═════ Supplied text ═════

Hi,
I've found a problem with the timer fix and commented in Gerrit [1]
accordingly.
Basically this change [2] makes the tcp_prepare_retransmit_segment() issue
go away for me.

Concerning the proxy example, I can no longer see the SVM FIFO crashes, but
when using debug build, VPP crashes with this error (full log [3]) during
my test:
/usr/bin/vpp[39]: /src/vpp/src/vnet/tcp/tcp_input.c:2857
(tcp46_input_inline) assertion `tcp_lookup_is_valid (tc1, b[1],
tcp_buffer_hdr (b[1]))' fails

When using release build, it produces a lot of messages like this instead:
/usr/bin/vpp[39]: tcp_input_dispatch_buffer:2812: tcp conn 15168 disp error
state CLOSE_WAIT flags 0x02 SYN
/usr/bin/vpp[39]: tcp_input_dispatch_buffer:2812: tcp conn 9417 disp error
state FIN_WAIT_2 flags 0x12 SYN ACK
/usr/bin/vpp[39]: tcp_input_dispatch_buffer:2812: tcp conn 10703 disp error
state TIME_WAIT flags 0x12 SYN ACK

and also

/usr/bin/vpp[39]: active_open_connected_callback:439: connection 85557
failed!

═════

Exercise requirements - According to the supplied text on the timer fix and the proxy example, in which source file and at which line does the assertion fail when the debug build is used?

═════ Information ═════

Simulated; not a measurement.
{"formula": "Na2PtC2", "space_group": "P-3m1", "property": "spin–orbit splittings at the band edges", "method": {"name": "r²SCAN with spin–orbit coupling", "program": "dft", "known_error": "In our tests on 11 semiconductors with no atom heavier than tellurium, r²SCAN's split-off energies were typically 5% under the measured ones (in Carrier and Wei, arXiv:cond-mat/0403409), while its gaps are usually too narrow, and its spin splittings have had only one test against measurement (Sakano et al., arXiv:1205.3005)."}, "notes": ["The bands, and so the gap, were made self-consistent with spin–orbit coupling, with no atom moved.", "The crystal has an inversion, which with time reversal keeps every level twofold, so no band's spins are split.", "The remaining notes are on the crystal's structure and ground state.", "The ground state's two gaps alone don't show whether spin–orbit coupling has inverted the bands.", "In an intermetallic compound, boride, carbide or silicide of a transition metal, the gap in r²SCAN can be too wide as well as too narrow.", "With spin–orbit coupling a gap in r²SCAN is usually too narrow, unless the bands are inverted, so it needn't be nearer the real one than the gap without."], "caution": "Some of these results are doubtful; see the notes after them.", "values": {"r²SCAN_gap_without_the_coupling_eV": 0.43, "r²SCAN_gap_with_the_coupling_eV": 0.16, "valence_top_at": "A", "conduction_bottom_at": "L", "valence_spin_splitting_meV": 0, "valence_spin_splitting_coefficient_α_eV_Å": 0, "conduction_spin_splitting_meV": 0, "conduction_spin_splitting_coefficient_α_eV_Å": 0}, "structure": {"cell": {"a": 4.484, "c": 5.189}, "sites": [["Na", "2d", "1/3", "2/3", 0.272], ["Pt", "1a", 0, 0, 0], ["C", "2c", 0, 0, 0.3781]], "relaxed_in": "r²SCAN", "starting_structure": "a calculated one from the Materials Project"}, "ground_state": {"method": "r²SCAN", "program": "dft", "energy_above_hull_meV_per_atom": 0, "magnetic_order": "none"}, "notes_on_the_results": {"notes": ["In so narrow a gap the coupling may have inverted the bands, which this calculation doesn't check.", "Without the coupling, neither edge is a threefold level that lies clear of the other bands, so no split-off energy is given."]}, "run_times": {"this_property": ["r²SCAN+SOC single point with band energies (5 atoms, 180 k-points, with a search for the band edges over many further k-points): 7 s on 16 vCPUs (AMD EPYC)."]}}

═════
═════ Information ═════

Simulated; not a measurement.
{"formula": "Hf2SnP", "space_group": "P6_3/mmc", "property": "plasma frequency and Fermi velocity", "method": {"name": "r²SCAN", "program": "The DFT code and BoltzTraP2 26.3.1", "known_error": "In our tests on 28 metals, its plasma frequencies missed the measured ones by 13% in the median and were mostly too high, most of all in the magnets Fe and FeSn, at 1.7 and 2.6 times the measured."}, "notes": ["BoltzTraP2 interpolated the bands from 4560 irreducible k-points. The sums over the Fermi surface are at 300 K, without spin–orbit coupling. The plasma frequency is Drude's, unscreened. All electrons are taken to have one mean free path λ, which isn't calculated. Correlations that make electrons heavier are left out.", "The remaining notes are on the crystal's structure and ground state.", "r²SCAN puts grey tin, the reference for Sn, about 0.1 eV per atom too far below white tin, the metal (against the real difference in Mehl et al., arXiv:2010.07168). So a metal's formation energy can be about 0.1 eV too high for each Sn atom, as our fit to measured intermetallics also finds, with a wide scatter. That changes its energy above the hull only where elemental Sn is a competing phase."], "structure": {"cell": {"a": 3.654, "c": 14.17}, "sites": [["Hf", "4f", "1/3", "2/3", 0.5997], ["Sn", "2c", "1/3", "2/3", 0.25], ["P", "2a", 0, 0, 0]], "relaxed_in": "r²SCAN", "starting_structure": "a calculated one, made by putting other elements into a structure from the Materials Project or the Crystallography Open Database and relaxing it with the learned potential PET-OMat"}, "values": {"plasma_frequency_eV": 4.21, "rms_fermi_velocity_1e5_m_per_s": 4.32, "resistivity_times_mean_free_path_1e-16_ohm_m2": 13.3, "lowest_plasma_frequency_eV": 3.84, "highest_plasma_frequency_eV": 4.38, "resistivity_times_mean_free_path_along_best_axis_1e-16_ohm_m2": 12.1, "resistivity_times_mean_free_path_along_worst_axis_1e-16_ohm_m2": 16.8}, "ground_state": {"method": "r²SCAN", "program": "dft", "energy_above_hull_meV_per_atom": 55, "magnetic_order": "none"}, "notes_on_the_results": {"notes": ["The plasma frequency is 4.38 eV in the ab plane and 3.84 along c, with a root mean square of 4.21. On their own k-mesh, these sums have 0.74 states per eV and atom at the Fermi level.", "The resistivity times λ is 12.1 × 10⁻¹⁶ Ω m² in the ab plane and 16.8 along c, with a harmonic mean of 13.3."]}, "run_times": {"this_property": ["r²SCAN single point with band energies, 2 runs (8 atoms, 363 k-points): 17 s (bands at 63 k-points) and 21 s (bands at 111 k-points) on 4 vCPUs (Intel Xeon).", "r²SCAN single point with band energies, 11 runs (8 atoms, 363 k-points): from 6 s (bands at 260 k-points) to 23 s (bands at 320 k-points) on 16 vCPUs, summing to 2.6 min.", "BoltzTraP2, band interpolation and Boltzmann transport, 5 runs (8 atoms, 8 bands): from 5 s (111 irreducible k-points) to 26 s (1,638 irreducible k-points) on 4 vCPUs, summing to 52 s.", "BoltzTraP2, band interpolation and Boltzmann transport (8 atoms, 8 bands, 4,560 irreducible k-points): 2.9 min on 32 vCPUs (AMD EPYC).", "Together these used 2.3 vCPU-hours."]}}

═════
═════ Information ═════

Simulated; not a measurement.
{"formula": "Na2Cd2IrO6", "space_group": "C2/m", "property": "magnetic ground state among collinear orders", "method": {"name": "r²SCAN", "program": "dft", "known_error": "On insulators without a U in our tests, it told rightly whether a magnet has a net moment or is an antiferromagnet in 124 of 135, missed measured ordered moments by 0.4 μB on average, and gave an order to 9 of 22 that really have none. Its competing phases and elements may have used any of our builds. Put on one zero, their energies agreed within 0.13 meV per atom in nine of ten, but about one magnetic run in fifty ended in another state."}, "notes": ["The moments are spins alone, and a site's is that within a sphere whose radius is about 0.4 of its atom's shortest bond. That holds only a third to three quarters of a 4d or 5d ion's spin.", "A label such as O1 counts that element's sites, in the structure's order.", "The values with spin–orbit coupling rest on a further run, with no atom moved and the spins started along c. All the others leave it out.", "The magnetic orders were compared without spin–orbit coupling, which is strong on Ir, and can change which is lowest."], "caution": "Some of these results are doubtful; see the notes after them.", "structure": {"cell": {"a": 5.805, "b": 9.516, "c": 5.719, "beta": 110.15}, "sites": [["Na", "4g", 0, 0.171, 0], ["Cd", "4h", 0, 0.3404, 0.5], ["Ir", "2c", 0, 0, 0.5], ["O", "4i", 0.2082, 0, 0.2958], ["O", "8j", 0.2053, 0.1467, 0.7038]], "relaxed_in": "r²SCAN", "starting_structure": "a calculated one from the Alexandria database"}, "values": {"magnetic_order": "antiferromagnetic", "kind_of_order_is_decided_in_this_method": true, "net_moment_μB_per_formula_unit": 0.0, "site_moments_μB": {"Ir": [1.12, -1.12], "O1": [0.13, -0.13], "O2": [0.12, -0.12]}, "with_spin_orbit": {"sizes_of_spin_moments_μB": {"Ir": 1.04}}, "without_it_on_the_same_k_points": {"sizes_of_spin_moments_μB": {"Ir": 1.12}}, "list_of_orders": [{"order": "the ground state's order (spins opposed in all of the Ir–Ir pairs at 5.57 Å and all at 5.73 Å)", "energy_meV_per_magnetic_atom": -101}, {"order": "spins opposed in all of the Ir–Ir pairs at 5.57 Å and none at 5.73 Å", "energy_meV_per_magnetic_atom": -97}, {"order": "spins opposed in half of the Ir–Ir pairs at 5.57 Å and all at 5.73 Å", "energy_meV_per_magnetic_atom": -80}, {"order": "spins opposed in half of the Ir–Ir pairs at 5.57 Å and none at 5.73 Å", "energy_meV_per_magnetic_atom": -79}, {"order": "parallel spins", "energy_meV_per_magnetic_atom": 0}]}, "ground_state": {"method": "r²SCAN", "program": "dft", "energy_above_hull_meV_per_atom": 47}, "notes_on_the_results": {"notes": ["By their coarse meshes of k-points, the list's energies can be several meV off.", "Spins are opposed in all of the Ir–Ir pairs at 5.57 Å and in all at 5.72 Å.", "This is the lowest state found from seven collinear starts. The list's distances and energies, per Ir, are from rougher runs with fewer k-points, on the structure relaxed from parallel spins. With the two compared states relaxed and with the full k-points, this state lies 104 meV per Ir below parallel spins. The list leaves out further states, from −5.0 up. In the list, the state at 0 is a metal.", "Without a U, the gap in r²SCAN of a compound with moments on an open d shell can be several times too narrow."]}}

═════

Answer box - /src/vpp/src/vnet/tcp/tcp_input.c, line 2857